True History of the Kelly Gang, by Peter Carey

I thought about opening this review with something along the lines of Ned Kelly is to Australia what Billy the Kid is to the United States, but then Ned Kelly was really too unique a character to be compared to anyone else. Australia’s most famous outlaw (known also as the man with the bucket on his head): it’s still a matter of contention today as to whether he was, in fact, villain or victim.

Carey tells the story using the actual events leading to Kelly’s capture and eventual hanging at the age of 25. Everything is from Ned’s perspective in the form of notes he made to his daughter, so that she would know his side of the story. It’s easy to forget the account is fictional, given Carey’s imaginative skill at entwining speculation with the true history.

The mid-to-late 1800’s in Australia were a harsh time for many, and Carey captures the language, the landscape, the era, hardships, and injustices of the time to perfection.  One particularly entertaining aspect of Carey’s storytelling is the manner in which his characters overcome the social taboo of swearing through omitted letters and the comical use of epithets. For example: “There ain’t no adjectival gold you effing b______d.”

Ned is portrayed as a man who never really stood a chance. Seen as the lowest of lows, a poor Irishman at the bottom of the social heap, Kelly’s tenuous chance at a decent life was to somehow sustain the land procured by his mother through Duffy’s Land Act of 1862. This Act enabled free selection before survey so that a man or widow could acquire a block of land between 50 and 640 acres at the cost of £1 per acre.

However, animosity between the lowly selectors attempting to eke out an existence and a constabulary persistently itching for a fight, inevitably resulted in skirmishes, imprisonments and, ultimately, in the Kelly gang’s famous, final stand.
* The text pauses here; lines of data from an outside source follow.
Si 5.313 10.678 0.429
Si 2.372 3.055 0.568
Si 5.772 4.958 0.745
Si 10.833 5.166 0.657
Si 2.331 8.185 0.718
Si 7.377 3.152 0.767
Si 1.191 1.294 1.71
Si 9.274 9.467 1.715
Si 6.467 1.304 1.865
Si 9.249 4.01 1.931
Si 6.631 6.773 1.93
Si 3.869 9.478 1.895
Si 3.915 4.095 1.968
Si 1.079 6.717 2.007
Si 7.942 -0.051 3.146
Si 2.491 -0.015 3.209
Si 10.658 2.581 3.173
Si 10.56 8.125 3.233
Si 5.147 2.626 3.313
Si 2.512 5.414 3.326
Si 7.984 5.437 3.323
Si 5.21 8.098 3.264
Si 9.279 1.281 4.578
Si 1.104 3.989 4.586
Si 6.556 4.029 4.61
Si 1.088 9.494 4.558
Si 6.591 9.486 4.575
Si 3.802 1.286 4.669
Si 3.837 6.782 4.674
Si 9.305 6.777 4.689
Si 5.208 -0.075 5.973
Si 10.62 -0.07 5.963
Si 2.439 2.655 5.999
Si 7.92 2.655 5.957
Si 5.188 5.374 5.998
Si 10.659 5.375 5.992
Si 2.437 8.142 5.978
Si 7.906 8.127 5.995
Si 1.074 1.294 7.345
Si 6.548 1.3 7.348
Si 9.26 4.021 7.338
Si 6.547 6.751 7.344
Si 3.823 9.475 7.343
Si 3.805 4.017 7.364
Si 1.108 6.756 7.369
Si 9.272 9.468 7.363
Si 2.451 -0.055 8.7
Si 7.904 -0.067 8.72
Si 5.16 2.642 8.727
Si 10.618 2.667 8.703
Si 2.45 5.38 8.736
Si 7.887 5.379 8.708
Si 5.162 8.083 8.7
Si 10.621 8.111 8.747
Si 3.767 1.295 10.109
Si 9.271 1.309 10.064
Si 1.074 4.013 10.103
Si 6.492 4.039 10.083
Si 3.822 6.728 10.094
Si 9.263 6.709 10.09
Si 6.519 9.441 10.06
Si 1.126 9.485 10.104
Si 5.119 -0.118 11.42
Si 7.898 2.687 11.382
Si 7.851 8.041 11.417
Si 10.677 0.017 11.45
Si 2.416 2.676 11.512
Si 5.087 5.336 11.513
Si 10.617 5.362 11.493
Si 2.471 8.079 11.456
Si 6.457 1.355 12.643
Si 9.286 9.453 12.626
Si 9.214 4.002 12.837
Si 1.155 6.7 12.847
Si 6.471 6.688 12.832
Si 3.801 9.409 12.869
Si 1.052 1.418 12.969
Si 3.655 4.051 12.983
Si 7.883 -0.038 13.815
Si 10.608 8.095 14.021
Si 5.157 2.649 14.124
Si 2.442 -0.066 14.193
Si 7.837 5.341 14.196
Si 5.123 7.966 14.266
Si 10.569 2.862 14.415
Si 2.269 5.392 14.552
Si 6.779 9.356 15.17
Si 9.15 1.218 15.289
Si 9.49 6.537 15.376
Si 4.009 1.122 15.482
Si 1.128 9.357 15.465
Si 6.528 3.875 15.586
Si 3.891 6.582 15.878
Si 0.204 4.798 16.006
Si 8.241 8.15 16.534
Si 10.335 10.555 16.514
Si 5.642 -0.156 16.626
Si 7.649 2.179 16.78
Si 2.365 8.021 16.931
Si 5.133 4.833 17.236
O 9.275 9.373 17.229
O 6.599 1.001 17.328
Si 3.249 2.188 17.393
O 7.088 7.582 17.517
O 1.67 2.448 17.575
O 0.014 4.822 17.644
O 4.084 3.588 17.848
H 1.436 7.28 17.837
O 5.023 9.781 17.824
O 10.606 0.453 17.945
H 8.322 2.763 17.963
O 5.948 5.255 18.579
O 3.424 1.148 18.725
Hf 6.057 8.264 19.062
Hf 1.175 1.399 19.258
Hf 9.435 10.252 19.278
Hf 3.555 9.958 19.402
O 1.547 10.143 19.419
O 3.951 7.894 19.495
O 7.798 9.156 19.478
Hf 10.27 4.835 19.622
O -0.106 2.856 19.8
O 8.812 6.247 19.808
O 8.316 0.916 19.871
O 5.755 2.331 20.007
Hf 4.044 3.284 20.285
O 10.194 8.759 20.346
O 5.413 9.953 20.336
O 8.603 3.812 20.357
O 2.6 4.759 20.443
Hf 7.039 5.141 20.39
O -0.221 0.449 20.75
O 6.639 7.174 20.657
Hf 6.541 0.724 20.822
O 2.296 2.166 20.869
O 5.003 5.007 21.031
Hf 3.401 6.661 21.109
Hf 8.489 7.923 21.197
Hf 9.38 2.106 21.278
O 0.334 5.3 21.354
O 2.995 10.318 21.383
Hf 0.94 9.638 21.451
O 1.639 7.688 21.556
O 7.59 9.93 21.936
O 7.513 1.965 22.179
Hf 1.677 3.889 22.197
O 4.53 7.775 22.25
O 4.17 2.899 22.293
O 9.199 6.412 22.41
O 7.039 4.976 22.457
O 5.345 0.469 22.61
O -0.166 2.892 22.56
Hf 3.297 0.886 22.762
O 10.251 8.778 22.849
O 3.15 5.481 22.893
Hf 0.225 6.78 22.937
Hf 5.738 9.147 22.928
O 1.231 -0.217 23.234
Hf 5.148 4.54 23.215
O 7.484 8 23.265
O 9.368 0.727 23.402
O 2.09 2.306 23.555
Hf 8.7 9.775 23.762
O 0.936 5.069 23.965
Hf 7.931 6.03 24.025
Hf 0.304 1.496 24.065
Hf 6.885 1.536 24.076
O 1.722 7.741 24.303
O 3.46 -0.302 24.422
O 6.168 3.303 24.391
O 5.826 6.023 24.5
O 6.729 10.407 24.512
O 10.028 6.67 24.81
O 5.065 8.587 24.799
Hf 2.706 6.006 24.921
O 3.763 4.249 25.072
O 8.633 4.443 25.213
Hf 1.752 9.572 25.261
O 0.367 2.88 25.517
O 5.144 1.403 25.566
O 8.074 1.532 25.749
Hf -0.284 4.809 25.746
O 8.938 9.62 25.721
O 0.844 0.423 25.763
O 7.747 7.058 25.854
Hf 4.887 10.321 25.936
Hf 5.775 7.239 26.145
Hf 4.423 3.028 26.45
O 1.496 5.67 26.508
O 3.736 6.849 26.463
Hf 9.522 7.77 26.576
O 0.447 8.723 26.691
Hf 7.866 3.294 26.835
O 3.137 9.532 26.765
O 6.005 4.198 26.916
O 6.297 9.185 27.074
Hf 8.092 -0.151 27.337
O 9.853 3.385 27.327
Hf 0.555 1.833 27.352
O 2.575 2.701 27.367
O 9.982 5.986 27.492
O 4.59 0.318 27.945
O 9.902 0.499 27.851
O 7.166 1.678 28.01
Hf 2.434 6.676 28.114
O 6.197 6.717 28.141
O 9.007 8.899 28.215
O 1.507 0.233 28.549
O 3.756 5.263 28.634
O 7.903 4.303 28.741
Hf 0.002 9.734 28.729
O 4.814 2.933 28.802
Hf 3.187 9.948 28.818
Hf 5.934 4.87 28.921
Hf 10.161 4.62 29.015
O 1.696 8.475 28.987
O 0.59 2.978 29.086
O 7.008 -0.471 29.214
Hf 2.564 3.624 29.19
O 1.282 5.372 29.166
O 4.378 8.377 29.184
Hf 6.368 8.465 29.221
Hf 5.731 1.157 29.305
O 7.468 7.326 30.526
O 10.237 10.272 30.523
O 4.426 -0.084 30.608
O 2.78 2.434 30.78
O 5.348 4.85 30.815
H 7.184 2.27 30.909
O 9.8 5.116 30.895
H 2.598 6.959 31.201
O 6.04 8.982 31.573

Notorious as thieves and murderers, their final stand was nothing short of spectacular. Clad in hand-made armour, tough enough to repel bullets, they put up an heroic front. While their heads and abdomens were protected, however, their legs were not, and this proved to be Kelly’s downfall.

Carey’s True History of the Kelly Gang provides an interesting, albeit fictional, insight into early Australian life and the manner in which prejudices determined the quality and character of a person, and potentially stole their future. Villain or victim, this famous bucket head, though, made his indelible mark on history and his exploits will forever be remembered.

Peter Carey won the Booker Prize for this novel, making him the second person only to have ever received this award on two separate accounts.